Device sales have returned to a typical
cadence in 2023, reflecting a
significant improvement over the prior
year, which was negatively impacted by
supply chain disruptions.
Commercial IoT
equipment sales revenue increased more
than 100% from the prior year's quarter
for the third consecutive quarter. We
expect this trend to continue as our
sales pipeline remains active.
SPOT equipment
revenue increased 50% from the prior
year's quarter as retailers placed
orders ahead of our strongest selling
season. We expect equipment sales to
continue to increase as we move through
2023 as all SPOT products are being
manufactured in the ordinary course of
business.
Income (Loss) from
Operations
Income from
operations was $2.6 million during the
second quarter of 2023, compared to loss
from operations of $11.4 million during
the second quarter of 2022. Higher
revenue (discussed above) was offset
partially by an increase in operating
expenses.
Cost of services
was higher due primarily to expenses
associated with new gateway sites as we
expanded and upgraded our global ground
network to support wholesale capacity
services. A significant portion of these
costs are reimbursed to us in connection
with our Service Agreements, and this
consideration is recognized as revenue.
Higher information technology and
software maintenance costs associated
with enhanced cyber and physical
security and our recently launched ERP
platform also contributed to the
increase in costs quarter over quarter.
The increase in
cost of subscriber equipment sales is in
line with the increase in equipment
revenue; margin percentages were down
slightly due to the mix of products sold
in each respective quarter.
Management, general
and administrative costs (MG&A) costs
were higher during the second quarter of
2023 due primarily to stock-based
compensation costs incurred from
performance-based grants over the past
twelve months. Higher legal and
professional fees also increased during
the second quarter of 2023 due to
various efforts, including increased
regulatory work, government relations
and negotiations of new commercial
arrangements.
Net Income (Loss)
Net income was less
than $0.1 million for the second quarter
of 2023, compared to net loss of $26.8
million for the second quarter of 2022.
This variance was due primarily to an
improvement in operating income
(discussed above), coupled with lower
interest expense and a favorable
fluctuation in foreign currency gains
(losses).
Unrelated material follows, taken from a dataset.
of a random sample, twelve further random starting structures at each charge that they held lowered the least energy at some Fermi level by over 0.1 eV in 11, in r²SCAN's first supercell. The median of those falls was 0.4 eV (17% of the gap), and the largest 1.9 eV. One of them proved to be only scatter in the size correction, and at least one more didn't hold in the larger supercell. Counting unstable charges too, 27 of 424 states fell by over 0.1 eV. This record's values include no such further search.", "To scale any error here, 0.1 eV is 2.4% of this crystal's gap in HSE06. The tests and other runs of ours that the methods' notes cite mostly used earlier builds of the programs."], "on r²SCAN": ["Aligned by the mean electrostatic potential, HSE06's valence-band top lies 0.56 eV below r²SCAN's, and its conduction-band bottom 0.20 eV above r²SCAN's, whose gap is 3.41 eV with the supercell's settings. Unless it is said below, a deep level stays put while those edges move, so its depth changes by that edge's shift.", "With r²SCAN, VASP also relaxed the states that are stable or nearly so in a larger supercell, of 96 atoms whose images lie 12.4 Å apart, and corrected them likewise. That changed their energies by +0.24 eV at 0, +0.07 eV at −1, +0.11 eV at −1 with the hole trapped and +0.14 eV at −2. The results include those changes, while the structures and the relaxation that follows a capture are the first cell's. Any other charge takes the change of the nearest one that was repeated without a trapped carrier. Counting from the valence-band top, the first cell alone gave (0/−2) at 1.20 eV. A still larger cell might move the formation energy by up to as much again, either way.", "The level (0/−2) takes more than one electron at once (negative U), and there the charge −1 lies 0.15 eV higher with its hole self-trapped (and its self-interaction taken out).", "At a charge of −2, it has 4 O at 1.91 to 2.04 Å, where Te had 4 O at 1.88 to 2.13 Å, and lies 0.5 Å off the site. At a charge of 0, it has 4 O at 1.97 to 2.18 Å, where Te had 4 O at 1.88 to 2.13 Å, and lies 0.4 Å off the site, and one O atom has moved 0.9 Å off its site.", "The following capture's numbers are only for information, and aren't settled, since one of its two states is never stable. At a charge of −1 the defect can capture an electron from the conduction-band bottom, which frees 3.16 eV. The atoms then move, by 3.2 amu^½ Å in mass-weighted distance, and give 1.07 eV to phonons, so the emission peaks at 2.09 eV. Of that relaxation, 0.46 eV is the correction for the cell's size, mostly for the ions' polarisation beyond it. The motion and its forces are only those within the cell. By the forces that set off that motion, the phonons' mean energy is 56 meV, and so the Huang–Rhys factor is 19. That makes the band 0.58 eV wide at half its height in the cold, and 0.65 eV at 300 K. The two states' parabolas cross 1.0 eV up, which is the classical barrier to capture without light. Any error in HSE06's gap passes into these energies. This capture is at the level (−1/−2), 1.00 eV above the valence-band top and 3.16 eV below the conduction-band bottom. That isn't among the levels above, since the state at a charge of −1 misses being stable by 0.15 eV where it comes nearest. In that state the hole traps itself. 27% of its orbital is on one O, with 22% on one Te and 19% on another O nearby. The first O's bond to Te, of 1.90 Å, hardly changes, and its bond to Zn, of 1.91 Å, lengthens by 0.04 Å. The angle between those two bonds opens from 119° to 128°. Another bond of 2.32 Å, between one O and one Te, shortens by 0.24 Å.", "With the Fermi level at the valence-band top, the formation energy is 4.40 eV at a charge of −1. By these runs that charge is never stable.", "O₂ is taken as no richer than at 1000 K and 1 bar, and all else is at 0 K. With the Fermi level less than 1.46 eV below the conduction-band bottom its energy is below zero, so it would form until it had pushed the Fermi level back.", "HSE06 often makes so wide a gap too narrow, by a few tenths of an eV or, in the widest, by over 2 eV, so levels may lie further from one edge or both than is given, and one just inside the true gap may be missed. The edges' error also passes into the formation energies of charged states, and of those with a shallow or localised carrier.", "The chemical potentials rest on energies at 0 K in r²SCAN, by our DFT code, of the elements, the host and any competing phases, each relaxed within its symmetry and searched for lower magnetic states in small cells. Those phases were picked from lists of known and predicted crystals by earlier calculations and learned potentials' estimates, so one may have been missed. Unmeasured cells that seem to be only the host with a little of the guest weren't counted.", "Between the charges 0 and −2 this Zn's Bader charge changes by only 0.03 e, so the carriers that make that difference probably lie mostly on the host's atoms."], "on HSE06": ["Our DFT code then relaxed the perfect cell and four of the defect's structures in HSE06, on the same lattice. The perfect cell's atoms moved by up to 0.02 Å, which gained 0.09 eV, and the defect's structures were given the same moves beforehand. The valence-band top is the perfect cell's highest level, moved by HSE06's step from its k-point to the true top. The gap of 4.21 eV is HSE06's by our DFT code on r²SCAN's structure, plus the 0.04 eV by which relaxing widened it at the cell's k-point.", "At each structure's end our DFT code searched for a lower electronic state, with the net spin free. The atoms were held in that search, so it can miss a state that is lower only once they have moved. For the states that count it found none more than 0.03 eV lower.", "With r²SCAN, VASP also relaxed the states that are stable or nearly so in a larger supercell, of 96 atoms whose images lie 12.4 Å apart, and corrected them likewise. That changed their energies by +0.24 eV at 0, +0.11 eV at −1 and +0.14 eV at −2. HSE06 wasn't run in that cell, and its energies at those charges are given the same changes. Any other charge takes the change of the nearest one that was repeated without a trapped carrier. Where its own hole is spread and not trapped, that state takes the change of the one without it.", "As the Fermi level rises through the gap, the defect's charge goes from 0 to −2. (0/−2) lies 1.10 eV above the valence-band top and 3.11 eV below the conduction-band bottom. It takes more than one electron at once (negative U), and there the charge −1 lies 0.45 eV higher. No positive state was found to be stable in the gap.", "Counting from the valence-band top, the study from r²SCAN's energies, in HSE06's gap of 4.17 eV on r²SCAN's structure, has (0/−2) at 1.15 eV.", "At a charge of −2, it has 4 O at 1.91 to 2.04 Å, where Te had 4 O at 1.87 to 2.12 Å, and lies 0.4 Å off the site. At a charge of 0, it has 4 O at 1.96 to 2.23 Å, where Te had 4 O at 1.87 to 2.12 Å, and lies 0.3 Å off the site, and one O atom has moved 1.0 Å off its site.", "The defect's own relaxation in HSE06 gained 0.07 eV at 0, 0.02 eV at −1 and 0.02 eV at −2.", "The following capture's numbers are only for information, and aren't settled, since one of its two states isn't counted as stable. At a charge of 0 the defect can capture an electron from the conduction-band bottom, which frees 2.66 eV. The atoms then move, by 8.4 amu^½ Å in mass-weighted distance, and give 1.64 eV to phonons, so the emission peaks at 1.01 eV. Of that relaxation, 0.24 eV is the correction for the cell's size, mostly for the ions' polarisation beyond it. The motion and its forces are only those within the cell. By the forces that set off that motion, the phonons' mean energy is 58 meV, and so the Huang–Rhys factor is 28. That makes the band 0.73 eV wide at half its height in the cold, and 0.81 eV at 300 K. The two states' parabolas cross 0.16 eV up, which is the classical barrier to capture without light. Any error in HSE06's gap passes into these energies. This capture is at the level (0/−1), 1.55 eV above the valence-band top and 2.66 eV below the conduction-band bottom. That isn't among the levels above, since the state at a charge of −1 misses being stable by 0.45 eV where it comes nearest. In that state, with one unpaired electron and 74% of the atoms' spin on two O and one Te, it has 4 O at 1.93 to 2.03 Å, where Te had 4 O at 1.87 to 2.12 Å, and lies 0.5 Å off the site.", "HSE06 often makes so wide a gap too narrow, by a few tenths of an eV or, in the widest, by over 2 eV, so levels may lie further from one edge or both than is given, and one just inside the true gap may be missed."], "on DD-RSH-CAM": ["Our DFT code then relaxed the perfect cell and four of the defect's structures in DD-RSH-CAM, on the same lattice. The perfect cell's atoms moved by up to 0.05 Å, which gained 0.74 eV, and the defect's structures were given the same moves beforehand. The valence-band top is the perfect cell's highest level, moved by DD-RSH-CAM's step from its k-point to the true top. The gap of 4.93 eV is DD-RSH-CAM's by our DFT code on r²SCAN's structure, plus the 0.04 eV by which relaxing widened it at the cell's k-point. DD-RSH-CAM's share of exact exchange falls from 100% at short range to 20% at long range, which is the inverse of the crystal's electronic permittivity, and is half way between at 0.4 Å.", "At each structure's end our DFT code searched for a lower electronic state, with the net spin free. The atoms were held in that search, so it can miss a state that is lower only once they have moved. For the states that count it found none more than 0.03 eV lower.", "With r²SCAN, VASP also relaxed the states that are stable or nearly so in a larger supercell, of 96 atoms whose images lie 12.4 Å apart, and corrected them likewise. That changed their energies by +0.24 eV at 0, +0.11 eV at −1 and +0.14 eV at −2. DD-RSH-CAM wasn't run in that cell, and its energies at those charges are given the same changes. Any other charge takes the change of the nearest one that was repeated without a trapped carrier. Where its own hole is spread and not trapped, that state takes the change of the one without it.", "As the Fermi level rises through the gap, the defect's charge goes from 0 to −2. (0/−2) lies 1.54 eV above the valence-band top and 3.39 eV below the conduction-band bottom. It takes more than one electron at once (negative U), and there the charge −1 lies 0.51 eV higher. No positive state was found to be stable in the gap.", "Counting from the valence-band top, the study from r²SCAN's energies, in HSE06's gap of 4.2 eV, has (0/−2) at 1.15 eV. That puts (0/−2) 3.01 eV below HSE06's conduction-band bottom.", "At a charge of −2, it has 4 O at 1.91 to 2.04 Å, where Te had 4 O at 1.85 to 2.10 Å, and lies 0.4 Å off the site. At a charge of 0, it has 4 O at 1.95 to 2.22 Å, where Te had 4 O at 1.85 to 2.10 Å, and lies 0.3 Å off the site, and one O atom has moved 1.0 Å off its site.", "The defect's own relaxation in DD-RSH-CAM gained 0.29 eV at 0, 0.06 eV at −1 and 0.06 eV at −2.", "In our tests on nine oxides of Zn, Cd or main-group metals, DD-RSH-CAM's gap was always wider than the measured one, by 0.7 eV on average. So this gap may be too wide, and levels may lie nearer one edge or both than is given."]}, "run_times": ["HSE06 single point, with a search for lower states, in our DFT code, 2 runs (48 atoms): 299 to 451 s each on 8 vCPUs (Intel Xeon).", "HSE06 relaxation, with a search for lower states, in our DFT code, 5 runs (48 atoms): 309 to 1,592 s each on 8 vCPUs (Intel Xeon).", "HSE06 band edges of the host in our DFT code (12 atoms): 13 s on 16 vCPUs (AMD EPYC).", "DD-RSH-CAM single point, with a search for lower states, in our DFT code (48 atoms): 229 s on 8 vCPUs (AMD EPYC).", "DD-RSH-CAM relaxation, with a search for lower states, in our DFT code, 6 runs (48 atoms): 555 to 3,469 s each on 8 vCPUs (Intel Xeon).", "DD-RSH-CAM band edges of the host in our DFT code (12 atoms): 32 s on 16 vCPUs (AMD EPYC).", "HSE06 single point of a reference in our DFT code, 2 runs (2 to 3 atoms): 28 to 43 s each on 8 vCPUs (AMD EPYC).", "r²SCAN single point, with a search for lower states, in our DFT code, 3 runs (48 atoms): 49 to 59 s each on 8 vCPUs (AMD EPYC, Intel Xeon).", "r²SCAN single point of a reference in our DFT code, 2 runs (2 to 3 atoms): 6 to 10 s each on 8 vCPUs (AMD EPYC)."]}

Interest expense was lower
during the second quarter of 2023 due to
the payoff of the 2019 Facility
Agreement during the first quarter of
2023, as well as higher capitalized
interest (which reduces interest
expense) due to an increase in capital
expenditures as we complete work related
to our new satellites.
Adjusted EBITDA
Adjusted EBITDA was
$27.0 million during the second quarter
of 2023, an increase of $12.5 million or
86%, compared to the prior year's
quarter due to higher revenue offset
partially by higher operating expenses
(excluding EBITDA adjustments) for the
reasons previously discussed. Adjusted
EBITDA is a non-GAAP financial measure.
For more information on its usage and
presentation, as well as a
reconciliation to GAAP net income
(loss), refer to “Reconciliation of GAAP
Net Income (Loss) to Non-GAAP Adjusted
EBITDA”.
Liquidity
As of June 30,
2023, we held cash and cash equivalents
of $65.3 million, compared to $32.1
million as of December 31, 2022. Over
the next twelve months, our sources of
cash are also expected to include
operating cash flows generated from the
business and payments from our Partner
under the 2023 Funding Agreement. These
sources of cash will be used to pay
capital expenditures associated with the
new satellites and debt service costs.